The Europeans decided that executives who brought this financial shame and duress upon their economies must also pay a price moving forward and limited executive compensation as a lesson. Sadly, that attitude stayed on that side of the Atlantic.
In the United States, the folks who were more than happy to take our money to save their butts have decried the EU’s move. No surprise there. Now that taxpayer money pulled them from the fire and the Fed has committed years of monetary policy to rebuild their coffers at the expense of individuals as well as well small and medium-sized business, they see no reason why they should expect any recompense for their stupid and sometimes criminal incompetence. More bonuses! Too big to fail rolls on.
But I digress.
The point here is some of the economic suffering is being alleviated. The financial services sector is in rally mode. And housing is starting to take off again.
These two encouraging signs come with caveats, however: the price of the lunch. First, since the housing market collapse was what started this whole mess, banks have been holding on to a lot of foreclosures.
And having direct and anecdotal evidence piling up for years, the banks were in no hurry to write them off their books or even sell them at fair market value, much less a discount. Part of their reasoning was that once they wrote them off or sold them, it would show up on their earnings and income statements; and that would not look good. As long as they didn’t touch them, no one could really know how much potential liability the banks were holding.

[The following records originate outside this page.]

Calculated properties

trigonal TaInSe2 (P3m1), neutral In vacancy (V_{In}), 36-atom cell; DFT (PBE); N(E) within ~0.4 eV of EF 0.433 states/eV per atom
Bi2Se3, two-dimensional structure; r2SCAN+rVV10; E_vac − E_CBM 4.99 eV
monoclinic YTaO4 (P21), (100)-oriented surface, 5.1 Å film; HSE06@PBE; IP 7.91 eV
PtSe2, substitutional Sb on the Se site (Sb_{Se}) in a sheet, 12.5% Sb; DFT (r2SCAN) (remark: doubtful); vacuum work function 5.79 eV
Ru3Rh2Al5 (C2/m); DFT (LDA) (remark: doubtful: it includes the strain energy of another functional's geometry); formation energy from the elements -0.85 eV atom⁻¹
In4TeSSe2 (Cm); PBE+D3(BJ); polycrystalline shear modulus in the Voigt-Reuss-Hill approximation 13.92 GPa; E_VRH 35.47 GPa; highest zone-center phonon frequency of the computed cell 261.0 cm⁻¹; formation energy referenced to the Cm phases of In2TeSe and In2SSe 9.436 meV atom⁻¹
wurtzite GaN, (10-10)-oriented surface, 11.2 Å film; RPBE+D3 (remark: doubtful: it includes the strain energy of another functional's geometry); surface energy γ 1.77 J/m^2
hexagonal CaFI (P63/mmc); DFT (PBE); lattice parameter a 5.524 angstrom; c-axis length 8.562 angstrom; mass density 2.730 g/cm3; mean nearest-neighbor separation 2.490 angstrom; separation of the closest pair of atoms 2.140 angstrom
FeSi-type OsSi (P213); hybrid DFT (HSE06); computed minimum direct band gap 1.212 eV [experiment: band gap 0.34 eV (direct)]
cristobalite-type GeO2 (P41212), (001)-oriented surface, 11.0 Å film; HSE03; computed energy band gap 3.44 eV [experiment: bulk GeO2 (rutile, P42/mnm): band gap 4.68 eV]
orthorhombic CoNiB2 (Pmc21), (010)-oriented surface, 7.8 Å film; DFT (PBE); vacuum work function 5.00 eV
Si3Ge2Sn (Imm2); DFT (PBE) (remark: doubtful: the gap is so narrow that the bands may be inverted); average electron effective mass 0.27 mₑ
3R-WS2, two-dimensional structure, 2 layers; vdW-DF; average electron effective mass 0.34 mₑ
monoclinic W2S3Se (C2/m), two-dimensional structure, 2 layers; PBE0@PBE; computed minimum direct band gap 2.761 eV
tetragonal SiHfO4 (P4/nbm), (100)-oriented surface, 10.1 Å film; revPBE; computed energy band gap 4.05 eV [experiment: bulk SiHfO4 (amorphous): band gap 6.0 eV]
hexagonal LiBaBi (P-6m2), (11-20)-oriented surface, 9.7 Å film; SevenNet-0 (machine-learned potential); surface energy γ 0.47 J/m^2
trigonal GdY2N3 (P-3m1), (11-20)-oriented surface, 5.2 Å film; DFT (PBEsol); surface energy γ 2.57 J/m^2
MnCoPtNi (Pmm2); DFT (LDA); N(E) within ~0.2 eV of EF 1.427 states/eV per atom; ⟨vF⟩ 1.942 10⁵ m/s; spin polarization near EF -1.65 %; largest atomic spin magnetic moment 2.896 Bohr magnetons
diamond cubic Si, (111)-oriented surface, 15.7 Å film, hydrogen-capped; DFT (r2SCAN); E_vac − E_CBM 3.76 eV
HfReS2Se2 (P-6m2), Br substituting for S, 1 in 8; PBE+D3(BJ); substitution energy 1.19 eV
tetragonal LiAg3 (I4/mmm), (100)-oriented surface, 6.0 Å film; PBEsol+SOC (remark: doubtful); N(E) within ~0.2 eV of EF 0.375 states/eV per atom
Pb4CdSTe4 (R3m), (11-20) surface, 6.6 Å film; DFT (PBEsol); E_vac − E_CBM 4.31 eV
rhombohedral CrFeO3 (R32), substitutional Ti on the Cr site (Ti_{Cr}), 1 in 8; DFT (PBEsol) (remark: doubtful: the moment doesn't fit the electron count, so bands are partly filled on this k-mesh); total magnetization of the cell 2.841 Bohr magnetons; largest atomic spin magnetic moment 3.337 Bohr magnetons
hexagonal FeCo3 (P-6m2); DFT (PBEsol); lattice parameter a 2.453 angstrom; c-axis length 8.066 angstrom; mass density 9.193 g/cm3; mean nearest-neighbor separation 2.438 angstrom; separation of the closest pair of atoms 2.434 angstrom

With rates exceedingly low, buyers have more spending power; and the strong dollar means investors from around the world are swapping dollars for real estate. The Miami area market is on fire, as are the markets in Houston and Phoenix. A lot of Latin American money is coming into those markets.
Lending is still tight for the average American, but wealthy investors from around the globe are able to buy their piece of the American dream. And this is helping the banks unload properties and issue low-risk mortgages. Along with the Fed’s enabling monetary policy, it’s boosting their earnings.
The Problem With Success
This is what we’ve been hoping for, right: a reinvigorated financial sector and a strengthening real estate market?
I always remember the great Chinese curse, “May your wishes come true.”
The point is all this success has some serious implications. The first is the great bond heyday is coming to a close. As stocks continue to rise and the world becomes increasingly “risk off,” all that safe money in bonds will start to head to stocks.
That means the bond bubble that’s grown over the past several years may go out with a bang, not a whimper. And if inflation accelerates, it could get very ugly.
Remember, the reason we haven’t seen inflation after all this easing is that the money is being used by the big banks to sort out their decimated balance sheets. Once they start pumping this money into the economy, say lending money to small businesses, individuals, etc., inflation won’t be far behind.
So it’s my view we’re in for a bumpy ride. Washington isn’t getting along — again. Wall Street is quickly forgetting the cautionary tale of the last handful of years — again. And money is running out of bonds and precious metals into stocks and real estate. All this while China, the unquestioned global engine of growth, sits on its own potentially massive real estate bubble and commodity prices are still bottom feeding.
Go With The Pros
I’m not a big fan of mutual funds. But in times like these, if I can find a smart adviser who has a good system in place, I’d rather put my available assets with him.
Two that I think are especially timely are the SGA Global Growth Fund (SGAGX) and the Auxier Focus Fund (AUXFX). These funds aren’t built for flash; they’re built for long-term growth and safety.
SGAGX co-founder and fund manager George Fraise believes that the best way to preserve and grow capital while minimizing risk is to invest only in the most predictable and most sustainable high-quality growth companies and allow the strong cash flows generated by those businesses to compound out for investors. And it works well. The fund doubled the performance of the MSCI Global Growth Index last year, and that’s not unusual.
Jeff Auxier, president and CEO of AUXFX, believes compounding is the most influential element of an investment program. He looks for companies in slow growth industries, which often achieve the best performance over the long-term investment horizon. His goal is to find value with a significant margin of safety relative to price and follows a price/value strategy that helps eliminate emotional reaction to market panics. This strategy has earned him a 4-Star All-Time Morningstar rating, as well as 5-Star 10-year and five-year ratings.